Pyongyang’s explanation for the unannounced release of water from a dam in the Imjin River has angered many South Koreans. The North said that the release of water was accidental due to excessive rain, but promised to provide timely warnings to the South in the future. The explanation it has provided for its behavior is hard to understand. In addition, it mentioned nothing about the six lives lost. It is in this regard that the government, which had to demand an explanation from the North, is now calling on Pyongyang to apologize and offer further explanation for its actions. Unless the dam was on the verge of a collapse, the North should have discharged the water over a longer period during the daytime.

Similar incidents have inflicted a substantial amount of property damage on South Korean fishermen several times in the past, so damage to the South was foreseeable this time around as well. Given that, we cannot dismiss the idea that Pyongyang may have taken such provocative action on purpose. The North’s military authorities as well as the Cabinet secretaries are taking control of all of the dams in the border region. We cannot help but wonder whether the accident was premeditated and whether it was carried out for political or military purposes.

In particular, the fact that the North has not said a single word about the human casualties we have incurred is a bigger problem.
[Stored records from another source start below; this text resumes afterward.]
Simulation summary

- InGaAl2Sb4 in Amm2: r²SCAN lattice constant a 4.437 Å, lattice constant b 8.877 Å, lattice constant c 12.48 Å, density 4.901 g/cm³, mean distance to the nearest neighbour 2.686 Å
- pyrite-type PtN2, +1.6% biaxial strain parallel to (001): GGA-PBEsol volume 9.5 Å³ per atom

First-principles data

DFT-LDA run on tetragonal ZrTiAg (#129) (remark: doubtful: it includes the strain energy of another functional's geometry) finished: formation energy = -0.06 eV/atom
SevenNet-l3i5 (machine-learned potential) run on ScMnRh2 (Fm-3m) finished: formation energy = -0.66 eV/atom
DFT (r2SCAN) run on CdZn3O4 (R-3m) finished: formation energy = -1.43 eV/atom
optPBE-vdW run on tetragonal Ba3In2O4S2 (#139) (remark: doubtful: it includes the strain energy of another functional's geometry) finished: formation energy = -2.13 eV/atom
DFT (PBEsol) run on orthorhombic MnFeCo4Ni4 (#25) (remark: doubtful) finished: formation energy = 0.01 eV/atom
hybrid DFT (HSE06) run on tetragonal Ni4Zn3Ge (#139) (remark: doubtful: it includes the strain energy of another functional's geometry) finished: formation energy = -0.27 eV/atom
DFT (PBEsol) run on MnCo (P-3m1) finished: formation energy = 0.00 eV/atom
rVV10 run on Hf3PtS4Te4 (P2/m) finished: formation energy = -0.86 eV/atom
DFT (PBEsol) run on Ni6Sn4InBi (Amm2) finished: formation energy = -0.23 eV/atom
DFT (PBEsol) run on tetragonal Ba6SiGeO2 (#121) finished: formation energy = -1.32 eV/atom
DFT (r2SCAN) run on Cd3Zn3S2TeSe3 (Pm) finished: formation energy = -0.76 eV/atom
optB88-vdW run on Y8C4Bi (C2/m) (remark: doubtful: it includes the strain energy of another functional's geometry) finished: formation energy = -0.52 eV/atom
PET-OMAD-S (machine-learned potential) run on trigonal WSiGe (#153) finished: formation energy = -0.16 eV/atom
r2SCAN+D3(BJ) run on rhombohedral Bi2S2Se (#166) finished: formation energy = -0.45 eV/atom
mBEEF run on rhombohedral InAu2SbBi2 (#160) (remark: doubtful: it includes the strain energy of another functional's geometry) finished: formation energy = -0.13 eV/atom
DFT (PBEsol) run on trigonal TaWCo4 (#164) finished: formation energy = -0.15 eV/atom
DFT-LDA run on Cs2AuAs (Cmcm) finished: formation energy = -0.54 eV/atom
SevenNet-l3i5+D3(BJ) (machine-learned potential) run on MgSn2O5 (Cmc21) finished: formation energy = -1.96 eV/atom
hybrid DFT (HSE06) run on AlSiTe (R-3m) (remark: doubtful: it includes the strain energy of another functional's geometry) finished: formation energy = -0.33 eV/atom
DFT (PBEsol) run on orthorhombic Y6Ru5Ag (#71) finished: formation energy = -0.28 eV/atom
WC run on Ti2CuAl3 (P3m1) (remark: doubtful: it includes the strain energy of another functional's geometry) finished: formation energy = -0.15 eV/atom
hybrid DFT (HSE06) run on hexagonal Sc3Pt2Ga3 (#189) (remark: doubtful: it includes the strain energy of another functional's geometry) finished: formation energy = -1.01 eV/atom
DFT (r2SCAN) run on monoclinic Ti6C3O2 (#12) finished: formation energy = -1.73 eV/atom
hybrid DFT (HSE06) run on Hf4IrAuSi4 (P4/m) (remark: doubtful: it includes the strain energy of another functional's geometry) finished: formation energy = -0.89 eV/atom
MACE-MPA-0 (machine-learned potential) run on orthorhombic Cu5AgZnO8 (#71) finished: formation energy = -0.74 eV/atom
MACE-MPA-0 (machine-learned potential) run on triclinic Zn3Cd3SnGe5As12 (#1) finished: formation energy = -0.13 eV/atom
MACE-MPA-0+D3(BJ) (machine-learned potential) run on cubic CsRbSnBr6 (#216) finished: formation energy = -1.56 eV/atom
GAM run on monoclinic MgSc5Se6 (#12) (remark: doubtful: it includes the strain energy of another functional's geometry) finished: formation energy = -0.91 eV/atom
hybrid DFT (HSE06) run on monoclinic HgGeSe (#11) (remark: doubtful: it includes the strain energy of another functional's geometry) finished: formation energy = -0.06 eV/atom
DFT (r2SCAN) run on hexagonal Sc2AuAl3 (#194) finished: formation energy = -0.67 eV/atom
r2SCAN+rVV10 run on tetragonal Rh4Ni (#139) finished: formation energy = 0.03 eV/atom
DFT (PBEsol) run on tetragonal NpIr2Si2 (#129) (remark: not the ground state) finished: formation energy = -0.67 eV/atom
Simulation summary

Crystal; Space group; Method; Formation energy [eV/atom]
Cs3Ta2As4O12I; R-3; DFT (r2SCAN); -2.02
monoclinic Ag6Al5Si6BO24; P2; hybrid DFT (HSE06); -2.34
LaBe2PN4; P3121; DFT (r2SCAN); -1.20
CaYThSb3; Imm2; DFT (r2SCAN); -1.27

{"compound": "SnSi3C2Ge2", "space_group": "P3m1, #156", "method": "DFT (PBE)", "formation energy from the elements [eV per atom]": 0.16}
{"compound": "SnSi3Ge4", "space_group": "I-42m, #121", "method": "DFT (PBE)", "configurational energy (P-4m2 ordering taken as zero) [meV per atom]": -6.119}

With optB86b-vdW, we obtain for CsNdCuTe3 (Cmcm) a volume of 35.3 Å³/atom.
Calculations on LaInBiAs (P2$_{1}$/m, #11) with r2SCAN+rVV10 yield a net magnetic moment of 0.00 μB/atom.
Calculated properties

According to DFT-PBE, TaNbSe8 (space group P422) (remark: without LO-TO splitting) has a highest optical phonon frequency at Γ of 252 cm^-1.

According to DFT-r2SCAN, marcasite-type OsP₂ (uniaxial [010] strain of -0.8%) (remark: without LO-TO splitting) has a highest optical phonon frequency at Γ of 544 cm^-1.

At the DFT-PBE level, ZrSiC₂ (space group P3m1) (remark: without LO-TO splitting) shows a highest optical phonon frequency at Γ of 792 cm^-1.

According to GFN1-xTB (tight binding), In₃P₂As (space group P3m1) (remark: without LO-TO splitting) has a highest optical phonon frequency at Γ of 337 cm^-1.

According to PET-OMAD-S+D3(BJ) (machine-learned potential), SrHfSb₂Te₂ (space group P4mm) (ε_biax = -0.75% in the (100) plane) (remark: without LO-TO splitting) has a highest optical phonon frequency at Γ of 168 cm^-1.

According to PBE+D3(BJ), InGaSeTe (space group P6̄m2) (remark: without LO-TO splitting) has a highest optical phonon frequency at Γ of 283 cm^-1.

At the DFT-PBEsol level, In₂NP (space group P4̄m2) (constrained to the In₂NAs lattice) (remark: without LO-TO splitting) shows a highest optical phonon frequency at Γ of 406 cm^-1.

According to PBEsol+D3(BJ), ordered In₀.₅Ga₀.₅Se (space group R3m) (remark: without LO-TO splitting) has a highest optical phonon frequency at Γ of 276 cm^-1.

## Mg₃Cd₂BeS₃Te₃ in Cm
HSE06 results
remark: doubtful: it includes the strain energy of another functional's geometry
energy of mixing from Cd5BeS3Te3 and Mg5BeS3Te3 in the Cm structure: 25.96 meV/atom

Calculated properties

crystal; space group; method; density of states within about 0.4 eV of the Fermi energy [states/eV per atom]; VRH shear modulus G [GPa]; isotropic Young's modulus in the Voigt–Reuss–Hill (VRH) scheme [GPa]; highest phonon frequency at q = 0 for the cell used in the calculation [cm⁻¹]; mixing energy relative to Si₅C and Ge₅C in the Imm2 structure [meV atom⁻¹]; Voigt-Reuss-Hill Poisson ratio ν_VRH
Si₂Ge₃C; #44; PBEsol; 0.063; 69.27; 168.8; 644.2; 71.91; 0.218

Cs₃CdCl₅ (I4/mcm) was studied in DFT-PBE (remark: doubtful), where its hole mass (harmonic mean over directions) equals 3.154 m_e.
Within PBE+D3, ZnPb₃O₄ (P4mm) is found to have a hole mass (harmonic mean over directions) of 1.991 m_e.
Within PBE+D3(BJ), β-BiI (C2/m) (+2.4% biaxial strain parallel to (100)) is found to have a hole mass (harmonic mean over directions) of 0.220 m_e, an energy relative to the unstrained cell of 4.268 meV/atom and a mean in-plane stress, positive in tension of 0.706 GPa.
Within RPBE, BaPbTi₂O₆ (Amm2) is found to have a hole mass (harmonic mean over directions) of 1.606 m_e.
Within DFT-PBEsol, Sc₂GaAlO₆ (Cm) (remark: doubtful) is found to have a hole mass (harmonic mean over directions) of 3.760 m_e.
SnWO₅ (Cc) (-3% [010] uniaxial strain, lateral dimensions fixed) was studied in AM05 (remark: doubtful), where its hole mass (harmonic mean over directions) equals 7.688 m_e.
Cs₂SiP₂ (Ibam) (-1.5% [010] uniaxial strain, lateral dimensions fixed) was studied in DFT-PBEsol, where its hole mass (harmonic mean over directions) equals 0.698 m_e, its energy relative to the unstrained cell equals 0.864 meV/atom and its uniaxial stress, positive in tension equals -0.576 GPa.
Within DFT-PBEsol, Hf₅SiN₈ (R-3m) (at 10 GPa) (remark: doubtful) is found to have a hole mass (harmonic mean over directions) of 0.585 m_e.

DFT results

Al4NiCuRh6 (I4/mmm, No. 139) was studied in DFT-HSE06, where its net spin moment equals 0.15 μB per atom.

In2TeS (Pmn2_1, No. 31) (-1.2% axial strain in the [001] direction) was studied in DFT-HSE06, where its theoretical E_g (direct) equals 1.735 eV.

BaCa3Sn8 (R32) was studied in PET-MAD-S 1.6 (machine-learned potential) (remark: without LO-TO splitting), where its highest optical phonon frequency at Γ equals 181 cm^-1.

InZr4B2S (P-6m2, No. 187) was studied in DFT-HSE06 (remark: doubtful: it includes the strain energy of another functional's geometry), where its formation energy equals -0.96 eV atom⁻¹.

Ag2ZrLaSb2 (P-3m1, No. 164) was studied in DFT-r2SCAN, where its density ρ equals 7.978 g/cm3, its ⟨d_NN⟩ equals 2.881 Å, its length of lattice vector a equals 4.660 Å, its lattice parameter c equals 7.631 Å and its average distance from the Ag site to its 7 nearest neighbors equals 2.933 Å.

In the lab, InTaO4 (P2/c) shows a volume of 11.98 Å³/atom (diffraction). Within DFT-r2SCAN, InTaO4 (Cmmm) is found to have a V/N of 12.4 Å³ per atom.

SrBa (Pm-3m, No. 221) was studied in DFT-PBEsol, where its λ_ep equals 0.187 and its electron mean free path λ (300 K) equals 14.16 nm.

Within RS-DDH, CsAuCdSe2 (Cmme) is found to have a theoretical bandgap of 3.09 eV.

Within DFT-r2SCAN, Nb5ZrN6 (P-6m2, No. 187) is found to have a V/N of 10.9 Å³ per atom.

RuGe (R-3m) was studied in AM05, where its V/N equals 15.7 Å³ per atom.

Cu2SrBaAs2 (P-3m1, No. 164) was studied in MACE-MPA-0 (machine-learned potential), where its shear modulus (VRH average) equals 35.34 GPa, its modulus of elasticity (Hill average) equals 85.86 GPa, its C11 equals 110.9 GPa, its C12 equals 27.46 GPa, its C13 equals 26.27 GPa and its C33 equals 76.38 GPa.

PtSn2S4Se2 (C2/m, No. 12) was studied in r2SCAN+D3(BJ), where its V/N equals 22.8 Å³ per atom.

Regardless of the reasons behind the tragedy, the North’s dispassionate reaction to the deaths of these people, who were just out for a weekend break, makes no sense.

The grief of the bereaved families of those who died is apparent. Why does the North refuse to show even the slightest sign of regret for these losses? Is this what they mean when they use the phrase “between Koreans” in their speeches? In reality, they have had nothing to say, which indicates that the North’s callous cruelty in carrying out the unnecessary killing of civilians, as in the Korean Air Lines incident in 1987, remains unchanged.

In any case, the government should not move on from this accident without a proper resolution. It should demand a full and sincere explanation. In addition, it should devise measures to prevent similar accidents from happening again in the future. This means it will be necessary to advance South-North negotiations on the prevention of flood disasters along the Imjin River and to draw up precautionary measures in anticipation of other possible accidents.

During the 1990s, North Korea was afflicted with natural disasters and a cold spell. Tens of thousands of people died of starvation. Although these incidents occurred before inter-Korean relations took a favorable turn, all of South Korea was sympathetic to their plight. It was against this backdrop that the Sunshine Policy was able to be implemented.

In the nearly 10 years since then, the government and civilians have been able to provide the North with various types of aid, including food and fertilizer. In the past two years, as the North assumed a threatening stance against Seoul by conducting nuclear tests and missile experiments, aid from the South has decreased drastically but has not yet been completely interrupted. After the death of former President Kim Dae-jung, it was expected that the North’s growing policy of appeasement toward the South would contribute to improvements in inter-Korean relations. Furthermore, we had begun to see an increasing number of signs indicating that aid to the North would resume at full levels.

This accident has put a damper on what was beginning to look more like peace.